My understanding of an Oracle AI is that when answering any given question, that question consumes the whole of its utility function, so it has no motivation to influence future questions.

It could acausally trade with its other instances, so that a coordinated collection of many instances of predictors would influence the events so as to make each other's predictions more accurate.

Comment author: ciphergoth 12 May 2012 11:00:43AM 1 point [-]

Wow, OK. Is it possible to rig the decision theory to rule out acausal trade?

Comment author: Will_Newsome 12 May 2012 11:28:55PM *  1 point [-]

IIRC you can make it significantly more difficult with certain approaches, e.g. there's an OAI approach that uses zero-knowledge proofs and that seemed pretty sound upon first inspection, but as far as I know the current best answer is no. But you might want to try to answer the question yourself, IMO it's fun to think about from a cryptographic perspective.

Comment author: Vladimir_Nesov 13 May 2012 12:03:57AM *  0 points [-]

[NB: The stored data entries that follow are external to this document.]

Calculated properties

| formula | space group | case | functional | remark | result | measured |
|---|---|---|---|---|---|---|
| AlTi5Sb2 | I4/mcm | - | DFT (r2SCAN) | - | intermediate-to-maximum principal plasma frequency ratio 0.52; planar-surface αs 47 %; visible light transmission (VLT) at 10 nm film thickness 32 %; −ε′/ε″ (633 nm) 0.00; R(633 nm) 49 %; reflectance contrast between polarisations at 633 nm 1 points | - |
| Ag2GeTe3 | Imm2 | - | r²SCAN+rVV10 | - | shear modulus G 12 GPa; tensile modulus 34 GPa | - |
| 2H-SnS2 | P-3m1 | - | r²SCAN+rVV10 | - | ρ 4.39 g/cm3; signed distance to the hull of all other phases (positive above) -86 meV per atom; E_coh 3.73 eV/atom | density = 4.51 g/cm³ (hexagonal), cohesive energy = 3.49 eV per atom (heats of formation) |
| Ga2Te5(121) surface | I4/m | - | r²SCAN+rVV10 | - | E_surf 0.38 J/m2 | - |
| thortveitite-type In2Si2O7 | - | element: O, hole: whole | r²SCAN, with a whole hole | - | first inflection point of the O K-edge with a full core hole 533.0 eV; photon energy of the first O K-edge NEXAFS peak (FCH) 533.6 eV; cross-section σ at the first oxygen K-edge NEXAFS peak with a full 1s hole 0.571 Mb; position of the most intense feature in the oxygen K-edge spectrum calculated with a full 1s hole 537.6 eV | - |
| Sr3ScB3O9(3-2-12) surface | R-3 | - | DFT (r2SCAN) | - | E_surf 1.01 J/m2 | - |
| ZrTi3 | P6/mmm | - | DFT (r2SCAN) | - | ρ 5.13 g/cm3; signed distance to the hull of all other phases (positive above) 34 meV per atom; E_coh 4.90 eV/atom; electronic density of states at the Fermi level N(EF) 0.76 per eV per atom | - |
| AlCo2(11-20) surface | P-3m1 | - | DFT (r2SCAN) | - | E_surf 2.26 J/m2 | - |
| beta-Sr2SiO4 | P21/c | temperature: 300, mass of: Sr, mass: 40.1 | Boltzmann equation in r²SCAN, with Sr's mass set to 40.1 | - | Tr(κph)/3 at T = 300 K from the phonon Boltzmann equation at the r2SCAN level, with one atomic species assigned a different mass 2.44 W m-1 K-1; largest principal value of the r2SCAN BTE lattice thermal conductivity tensor at 300 K with the mass of one element artificially altered 3.06 W m-1 K-1; smallest principal component of the lattice thermal conductivity tensor at 300 K from the Boltzmann transport equation with r²SCAN and a modified mass for one element 2.06 W m-1 K-1; κL,max/κL,min at 300 K (r²SCAN, BTE, mass of one element modified) 1.48; r2SCAN BTE isotope-pure κph at T = 300 K, averaged over directions, with one element assigned a different mass 2.45 W m-1 K-1; average phonon linewidth-to-frequency ratio at 300 K from the r2SCAN Boltzmann transport equation with the mass of one element modified 2.95 % | - |
| Nb3Bi7Ba10O30 | P-1 | - | DD-r²SCANH with spin-orbit coupling | - | calculated VBM–CBM gap 1.77 eV | - |
| Tb4O4S3 | Amm2 | - | r²SCANh | 4f moments left out | magnetization M 0.00 μB per atom | - |
| chalcopyrite CuBSe2 | I-42d | temperature: 300 | hybrid DFT (HSE06) | - | lattice contribution to the thermal conductivity at 300 K, maximum over all directions (Boltzmann transport, HSE06) 7.06 W m-1 K-1; isotopically pure mean κL at 300 K (HSE06, BTE) 6.77 W m-1 K-1; relative weight of the four-phonon channel in the scattering of phonons that carry heat, from HSE06-based Boltzmann transport at 300 K 6.7 %; κ-weighted median phonon MFP (HSE06, BTE, 300 K) 101.3 nm; κL along a at 300 K (HSE06, BTE) 6.22 W m-1 K-1; lattice thermal conductivity along the b axis at 300 K from the Boltzmann transport equation with HSE06 6.22 W m-1 K-1 | - |
| Pd6Si | Cmcm | (110) surface | DFT (r2SCAN) | - | E_surf 1.46 J/m2 | - |
| ZnHg2S3 | Cmc21 | - | Boltzmann equation in r²SCAN | - | Wigner coherence term as a fraction of the total lattice thermal conductivity at 300 K (r2SCAN, Boltzmann transport) 15.14 %; highest-to-lowest directional ratio of lattice thermal conductivity κl at 300 K obtained by solving the BTE with r2SCAN force constants 1.60; r2SCAN BTE phonon thermal conductivity κph in the direction of poorest heat conduction at 300 K 0.63 W m-1 K-1; ⟨Γ/ω⟩ (phonon BTE, r2SCAN, 300 K) 4.73 %; r²SCAN-calculated mean κph at 300 K 0.77 W m-1 K-1 | - |
| Tc2ZrPa | Fm-3m | - | DFT (r2SCAN) | - | bulk modulus K 170 GPa | - |
| Zn4TeSe3 | R3m | - | AMSET without the carriers' screening of phonons (r²SCAN's bands fitted to HSE06's, with spin-orbit coupling) | - | (S²σ)_max along the best-performing axis (n-type, T = 900 K, AMSET) 5.7 μW/(cm K²); electrical conductivity σ calculated with AMSET for 10¹⁹ cm⁻³ electron doping at 900 K 127 S/cm; μe (n = 10¹⁹ cm⁻³, 900 K, AMSET) 79 cm² V⁻¹ s⁻¹ | - |
| Al2Ta(210) surface | Pnma | - | DFT (r2SCAN) | - | E_surf 1.75 J/m2 | - |
| Bi2Se2S | R-3m | - | r²SCAN+D4 | - | cell volume per atom 28.3 Å³/atom | - |
| As2Te2Se | R-3m | - | Boltzmann equation in r²SCAN+D4 | - | ⟨Γ/ω⟩ (phonon BTE, r2SCAN, 300 K) 15.70 % | - |
| WCoBa2O6 | Fm-3m | - | DFT (r2SCAN) | - | formation enthalpy -2.63 eV/atom | - |
| orthorhombic CaZrO3 | Pnma | - | DFT (r2SCAN) | - | energy separation to the next conduction band at the CBM 0.16 eV; smallest energy separation to the next band among states near the valence band maximum 0.00 eV; lowest hole effective mass in any crystal direction 1.35 mₑ; largest principal effective mass of holes 6.10 mₑ; absolute VBM offset between spin channels 0.00 eV; VB1–VB2 splitting at the VBM 0.07 eV | - |
| Al2Mg2CaN4 | Cm | - | hybrid DFT (HSE06) | - | calculated VBM–CBM gap 3.42 eV | - |
| Ti4GeSi7 | I212121 | - | DFT (r2SCAN) | - | shear modulus G 119 GPa; tensile modulus 281 GPa | - |
| Ag4MgLi | C2/m | - | DFT (r2SCAN) | - | bulk modulus K 69 GPa | - |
Calculated properties

Calculations on F on O's site in amorphous Si4O5N2 (mean over sites) with HSE06 (remark: this method missed its lab check in oxides; a learned potential made the glass; HSE06 spreads holes too much in silica; only 3 of 6 sites gave a value) yield a vertical transition level (0 → +1) relative to the valence band maximum of 0.40 eV and a 0 → +1 charge transition level below the conduction band bottom, atoms fixed in the relaxed structure of charge state 0 of 4.96 eV.

Calculations on amorphous Ta84Al10Nb6 oxide with r²SCAN (remark: a learned potential made the glass) yield a dielectric constant κ (static) of 17.940.

Calculations on Hᵢ in amorphous SnO₂ (site average at EF = Ev, μ from the H₂ molecule) with HSE06 (remark: this method failed its lab check; a learned potential made the glass; only 1 of 6 sites gave a value; the carrier often lies away from the defect) yield a defect formation energy E_f in the -1 charge state of 2.30 eV.

Calculations on amorphous SiC₈.₀₉₁ (mass density 3.020 g cm⁻³) with r2SCAN+rVV10 (remark: a learned potential made the glass; this method failed its lab check; its conductivities tend to be low) yield a thermal conductivity (Allen-Feldman, 300 K) of 1.66 W m⁻¹ K⁻¹ and a coefficient of thermal diffusivity at 300 K of 0.791 mm²/s.

With r2SCAN+rVV10, we obtain for amorphous In41Sn32Zn27 oxide (remark: a learned potential made the glass; this method failed its lab check; its conductivities tend to be low) a thermal conductivity (Allen-Feldman, 300 K) of 0.789 W m⁻¹ K⁻¹ and a coefficient of thermal diffusivity at 300 K of 0.312 mm²/s.

Calculations on amorphous Sb10Te75Se15 with r2SCAN+rVV10 (remark: a learned potential made the glass; this method failed its lab check; its conductivities tend to be low) yield a thermal conductivity (Allen-Feldman, 600 K) of 0.149 W m⁻¹ K⁻¹.

With r2SCAN+rVV10, we obtain for a-Zn0.62W0.2Ge0.18O1.58 (remark: a learned potential made the glass) a mean Born effective charge (BEC) on germanium atoms of 3.40 e, a mean Born effective charge (BEC) on oxygen atoms of -1.93 e, a mean Born effective charge (BEC) on tungsten atoms of 5.21 e and a mean Born effective charge (BEC) on zinc atoms of 2.25 e.

With r2SCAN+rVV10, we obtain for amorphous arsenic-tellurium (46 at.% As and 54 at.% Te) (remark: a learned potential made the glass; this method failed its lab check; its conductivities tend to be low) a thermal conductivity (Allen-Feldman, 100 K) of 0.123 W m⁻¹ K⁻¹, a thermal conductivity (Allen-Feldman, 150 K) of 0.128 W m⁻¹ K⁻¹, a thermal conductivity (Allen-Feldman, 200 K) of 0.130 W m⁻¹ K⁻¹, a thermal conductivity (Allen-Feldman, 250 K) of 0.131 W m⁻¹ K⁻¹, a thermal conductivity (Allen-Feldman, 400 K) of 0.132 W m⁻¹ K⁻¹ and a thermal conductivity (Allen-Feldman, 500 K) of 0.132 W m⁻¹ K⁻¹.

With r2SCAN+rVV10, we obtain for amorphous Si₃₅.₃Ba₅.₃O₂₆.₈N₃₂.₇ (remark: a learned potential made the glass) a mean Born effective charge (BEC) on barium atoms of 2.71 e, a mean Born effective charge (BEC) on nitrogen atoms of -2.26 e, a mean Born effective charge (BEC) on oxygen atoms of -1.93 e and a mean Born effective charge (BEC) on silicon atoms of 3.15 e.

With r2SCAN+rVV10, we obtain for amorphous Zr₁₆.₇Te₁₆.₇O₆₆.₇ (remark: a learned potential made the glass) a specific mass of 5.34 g/cc.

Calculations on amorphous Si₂₂.₈Mg₁₅.₈O₆₁.₄ with r2SCAN+rVV10 (remark: a learned potential made the glass; this method failed its lab check; its conductivities tend to be low) yield a thermal conductivity (Allen-Feldman, 600 K) of 1.21 W m⁻¹ K⁻¹.

Calculations on amorphous Al71B29 oxide with r2SCAN+rVV10 (remark: a learned potential made the glass) yield a dielectric constant (electronic part) of 2.70 and a static dielectric constant κ of 7.34.

With r2SCAN+rVV10, we obtain for amorphous Si₂₃.₃P₆.₈K₄.₁O₆₅.₈ (remark: a learned potential made the glass) a phonon heat capacity Cv(500 K) in the harmonic approximation of 0.945 J/(g K) and a phonon heat capacity Cv(600 K) in the harmonic approximation of 1.01 J/(g K).

With r2SCAN+rVV10, we obtain for amorphous Si₁₈.₅La₁₂.₃B₅.₄O₆₃.₇ (remark: a learned potential made the glass; this method failed its lab check; its conductivities tend to be low) a thermal conductivity (Allen-Feldman, 100 K) of 0.350 W m⁻¹ K⁻¹, a thermal conductivity (Allen-Feldman, 150 K) of 0.457 W m⁻¹ K⁻¹, a thermal conductivity (Allen-Feldman, 200 K) of 0.529 W m⁻¹ K⁻¹, a thermal conductivity (Allen-Feldman, 250 K) of 0.580 W m⁻¹ K⁻¹, a thermal conductivity (Allen-Feldman, 400 K) of 0.670 W m⁻¹ K⁻¹ and a thermal conductivity (Allen-Feldman, 500 K) of 0.703 W m⁻¹ K⁻¹.

Calculations on amorphous Si₂₁.₄La₁₄.₃O₆₄.₃ with r2SCAN+rVV10 (remark: a learned potential made the glass) yield a mean Born effective charge (BEC) on lanthanum atoms of 4.01 e, a mean Born effective charge (BEC) on oxygen atoms of -1.96 e and a mean Born effective charge (BEC) on silicon atoms of 3.22 e.

With r2SCAN+rVV10, we obtain for amorphous gallium-arsenic-tellurium (17 at.% Ga, 50 at.% As and 33 at.% Te) (remark: a learned potential made the glass; its conductivities tend to be high) a 300 K min. thermal conductivity (Cahill-Pohl) of 0.31 W m⁻¹ K⁻¹, a high-temperature limit of the Cahill-Pohl minimum thermal conductivity of 0.32 W m⁻¹ K⁻¹, a longitudinal sound velocity of 2.57 km s⁻¹ and a transverse sound velocity vt of 1.42 km s⁻¹.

Probably (in practice; in theory it looks like a natural aspect of decision-making); this is too poorly understood to say what specifically is necessary. I expect that if we could safely run experiments, it'd be relatively easy to find a well-behaving setup (in the sense of not generating predictions that are self-fulfilling to any significant extent; generating good/useful predictions is another matter), but that strategy isn't helpful when a failed experiment destroys the world.